If you teach a mind to fish...workshops featuring Learning to Learn,
cross-curricular video series for secondary students and teachers.
Background
     Traditionally secondary teachers have not been taught how to teach LEARNING, actual techniques to help students become more independent academically. Instead we have been trained to deliver curriculum, and most of us assume that assigning more reading is the key to student improvement. If you are a teacher in a classroom you KNOW that our students come to us believing that learning is a passive process, that teachers will and are supposed to'bring and deliver' information.
     I knew I had to change the way I delivered instruction to get my students to become more active learners. This epiphany came to me in my sixth year of teaching high school English, after I took over one hundred hours of adolescent litearcy training through the Oakland, California based Strategic Literacy Initiative. From 1999-2004, I then worked with students and teachers to introduce the research based, cross-curricular learning strategies I had learned. It became clear that I needed a way to deliver these strategies to all teachers and all students in our district so, I wrote and produced a series of video lessons featuring our own high school students teaching their peers active learning strategies that were already changing their lives. This series, Learning to Learn (formerly known as Reading to Learn) was recognized by state Superintendent of Schools, Jack O'Connell and lauched district wide in the fall of 2003. STAR test scores raised significantly that year. 

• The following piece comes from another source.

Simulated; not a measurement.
{"formula": "Ge2Sb2Se5", "space_group": "P-3m1", "property": "lattice thermal conductivity", "of": {"temperature_K": 300}, "method": {"name": "the phonons' Boltzmann equation with three-phonon, four-phonon and isotope scattering but none by electrons, and wave-like tunnelling between branches, on forces from r²SCAN+rVV10", "program": "The DFT code, phono3py 4.13 and FourPhonon 1.3, with our own scripts for the force constants", "known_error": "In our test of r²SCAN+rVV10 near 300 K on 14 crystals of layers or chains, and none of molecules, it was typically a factor of 1.4 from the measured value, and mostly too high. None of those was a metal or a magnet, or held hydrogen."}, "notes": ["The crystal is taken as perfectly ordered, and any mixing of its elements on one kind of site, as in a solid solution, would usually lower the conductivity, and greatly if their masses differ widely.", "The conductivity is a mean over directions, for the perfect lattice as it is at 0 K, whether or not that survives to this temperature.", "The force constants were fitted to the forces in 100 randomly displaced supercells, without the long-range forces of Born charges, which need a gap.", "The strongest bonds set the cubic forces' share, which says little of a loosely held atom.", "The carriers' medians are weighted by the heat that each mode carries, and that of the free path needn't be the product of the other two. These medians follow whichever modes still carry the heat, so more scattering can raise them.", "Branches are counted from the lowest at each wavevector.", "The phonons' mesh has 867 wavevectors, and a listed mode's share of the heat is that of all its equivalent wavevectors together. The modes nearest Γ also stand for the longer waves that the mesh misses, so their shares, and those of the lowest frequencies, depend on the mesh.", "Tunnelling between branches is in the conductivity, and is left out of the shares of the heat and of the medians.", "An element's sites are numbered in the order in which the structure lists them.", "The heat capacity and the diffusivity too are the vibrations' alone.", "The supercells' electrons are smeared by 0.2 eV, which weakens any anomaly that comes from the Fermi surface.", "Wavevectors q are in the reciprocal axes of the conventional cell.", "The values leave out spin–orbit coupling."], "caution": "Some of these results are doubtful; see the notes after them.", "values": {"conductivity_W_per_m_K": 1.6, "conductivity_by_axis_W_per_m_K": {"a": 2.1, "b": 2.1, "c": null}, "isotopically_pure_conductivity_W_per_m_K": 1.6, "conductivity_in_100_nm_grains_W_per_m_K": 1.4, "frequency_below_which_heat_is_carried_in_100_nm_grains_cm-1": {"50%": 56, "90%": 98}, "percent_of_heat_by_the_lowest_three_branches_in_100_nm_grains": 37, "lattice_thermal_diffusivity_mm2_per_s": 0.99, "isochoric_heat_capacity_MJ_per_m3_K": 1.58, "heat_carriers": {"median_free_path_nm": 6.3, "median_speed_km_per_s": 1.4, "median_lifetime_ps": 4.8, "percent_of_heat_capacity_that_carries_half_the_heat": 5.1}, "frequency_below_which_heat_is_carried_cm-1": {"50%": 51, "90%": 95}, "percent_of_heat_by_frequency_cm-1": {"0 to 20": 13, "20 to 40": 24, "40 to 60": 23, "60 to 80": 23, "80 to 100": 9, "100 to 120": 2, "120 to 140": 1, "over 140": 5}, "percent_of_heat_by_branch": {"1": 14, "2": 14, "3": 14, "4": 8, "5": 8, "6": 8, "7 to 27": 34}, "modes_that_carry_the_most_heat": [{"branch": 3, "at": "q = (1/17, 0, 0)", "equivalent_wavevectors": 6, "frequency_cm-1": 20, "speed_km_per_s": 3.3, "lifetime_ps": 27, "percent_of_heat": 4.5}, {"branch": 2, "at": "q = (1/17, 0, 0)", "equivalent_wavevectors": 6, "frequency_cm-1": 11, "speed_km_per_s": 2.1, "lifetime_ps": 42, "percent_of_heat": 2.9}, {"branch": 1, "at": "q = (1/17, 0, 0)", "equivalent_wavevectors": 6, "frequency_cm-1": 11, "speed_km_per_s": 2.1, "lifetime_ps": 35, "percent_of_heat": 2.3}, {"branch": 2, "at": "q = (1/17, 1/17, 1/3)", "equivalent_wavevectors": 12, "frequency_cm-1": 21, "speed_km_per_s": 2.1, "lifetime_ps": 13, "percent_of_heat": 1.3}, {"branch": 6, "at": "q = (1/17, 1/17, 1/3)", "equivalent_wavevectors": 12, "frequency_cm-1": 43, "speed_km_per_s": 2.6, "lifetime_ps": 7.4, "percent_of_heat": 1.2}, {"branch": 2, "at": "q = (0, 1/17, 1/3)", "equivalent_wavevectors": 6, "frequency_cm-1": 13, "speed_km_per_s": 1.4, "lifetime_ps": 36, "percent_of_heat": 1.1}, {"branch": 3, "at": "q = (0, 0, 1/3)", "equivalent_wavevectors": 2, "frequency_cm-1": 16, "speed_km_per_s": 2.0, "lifetime_ps": 38, "percent_of_heat": 1.1}, {"branch": 5, "at": "q = (0, 1/17, 1/3)", "equivalent_wavevectors": 6, "frequency_cm-1": 34, "speed_km_per_s": 2.9, "lifetime_ps": 8.0, "percent_of_heat": 1.0}], "heat_capacity_weighted_anharmonic_linewidth_percent_of_frequency": 4.0, "cubic_forces_at_classical_thermal_displacements_percent_of_harmonic": 19, "four_phonon_percent_of_heat_carrying_phonons_scattering": 10, "tunnelling_percent_of_conductivity": 12}, "structure": {"cell": {"a": 3.948, "c": 16.946}, "sites": [["Ge", "2c", 0, 0, 0.3393], ["Sb", "2d", "1/3", "2/3", 0.1129], ["Se", "1a", 0, 0, 0], ["Se", "2d", "1/3", "2/3", 0.4145], ["Se", "2d", "1/3", "2/3", 0.7929]], "relaxed_in": "r²SCAN+rVV10", "starting_structure": "a calculated one from the Alexandria database"}, "ground_state": {"method": "r²SCAN+rVV10", "program": "dft", "energy_above_hull_meV_per_atom": 65, "magnetic_order": "none"}, "notes_on_the_results": {"notes": ["The lowest value by direction isn't settled, since much of it is tunnelling between modes, which this method overestimates across weakly bound layers or chains. So only the highest counts as a value.", "In r²SCAN+rVV10 the crystal has no gap, or one of under 0.1 eV. Heat that electrons carry, which is most of a good metal's, is left out, and so is their scattering of phonons. In our test, InAs, InSb and black phosphorus, whose calculated gaps are under 0.1 eV, came within 13% of their measured conductivities. Cu, TiC and θ-TaN came within 15% of the lattice's part in published calculations that have that scattering, but W was 4 times as high. Al was about 2 to 3.5 times as high as published even without it. TiN, HfN, TaC and NbC, which were checked for their high values, were 4 to 9 times as high as published lattice parts.", "The conductivity would be 11% higher without four-phonon scattering, and 3% lower in the relaxation-time approximation.", "Our own correction for the longest sound waves, which phono3py's mesh samples poorly, gives 6% of the conductivity.", "The grains' walls are taken to scatter every phonon. The conductivity in grains includes 0.19 W/(m K) of tunnelling, which was calculated again with the walls' scattering added to the modes' widths.", "Tunnelling isn't calculated again for the mean values without four-phonon scattering and with one isotope of each element, but is held at 0.19 W/(m K).", "By the fitted force constants, the lowest optical mode at Γ is 34 cm⁻¹, moving the atoms mostly perpendicular to c, with 40% of its kinetic energy on Se (30% on Se2), 31% on Sb and 29% on Ge; and the lowest mode of the waves that double the cell, at A, is 17 cm⁻¹, moving the atoms mostly perpendicular to c, with 48% of its kinetic energy on Sb and 44% on Se (25% on Se3 and 13% on Se1). Under 40 cm⁻¹ the fit can be off by tens of cm⁻¹, and can hide a weak instability. A mode can be low because its atoms are heavy, so these shares needn't show which atom is held most loosely.", "At 300 K its phonons are strongly damped. Heat then also shifts their frequencies, which is left out, and can change the value by a third or more.", "A separate calculation of its harmonic spectrum, by frozen waves, found no imaginary mode at its own wavevectors.", "The remaining notes are on the crystal's structure and ground state.", "Another structure of this formula, one from OQMD in space group P-3m1 too but with its atoms arranged differently, lies 22 meV per atom below the crystal.", "The ground state's bands, in r²SCAN+rVV10, touch or overlap only slightly, and that functional can close a real gap."]}, "run_times": {"this_property": ["Drawing of randomly displaced supercells: 1 s on 4 vCPUs (AMD EPYC).", "r²SCAN+rVV10 single point, 104 runs: from 14 s (27 atoms, 32 k-points) to 66 s (45 atoms, 36 k-points) on 16 vCPUs, summing to 64 min.", "phono3py and FourPhonon, phonon Boltzmann transport with three-phonon scattering and randomly sampled four-phonon processes, after a fit of force constants to given forces (9 atoms, 867 three-phonon q-points): 3.5 min on 16 vCPUs (AMD EPYC).", "Together these used 18 vCPU-hours."]}}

     I started Energizing Education to take what we learned out into the world so it can transform the way more of us look at secondary education and learning. 
     Please read some of  the current research and data supporting our belief that we MUST focus on this type of teaching in high schools on our Data and Research pages.
    Our workshops, based on the philosophy "If you teach a mind to fish"...are the answer to the huge black hole teachers and students face between learning to decode in elementary school and becoming independent learners when they leave high school which we all know they need to be. 
      Thanks,
      Beth Decker
      Executive Director
      Energizing Education
Newspaper Article 3/28/2007 Contra Costa Times entitled,
"API scores strongest in elementary,"
has some powerful information we MUST look at.
"High schools gained seven points, to a median of 700. That's only 80 points more than in 1999.
The mediocre number embodies the persistent dilemma of high school education reform,
which state Superintendent of Schools, Jack O'Connell called the state's "biggest challenge".
"We're moving in the right direction," O'Connell said,"but we're not where we want to be."
Jim Lanich, president of California Business for Education Excellence says,
" The economic implications are enormous. We have no time left to get this right."
He concluded saying, "We don't know where we are going.
At best, we're treading water without ever arriving at the destination."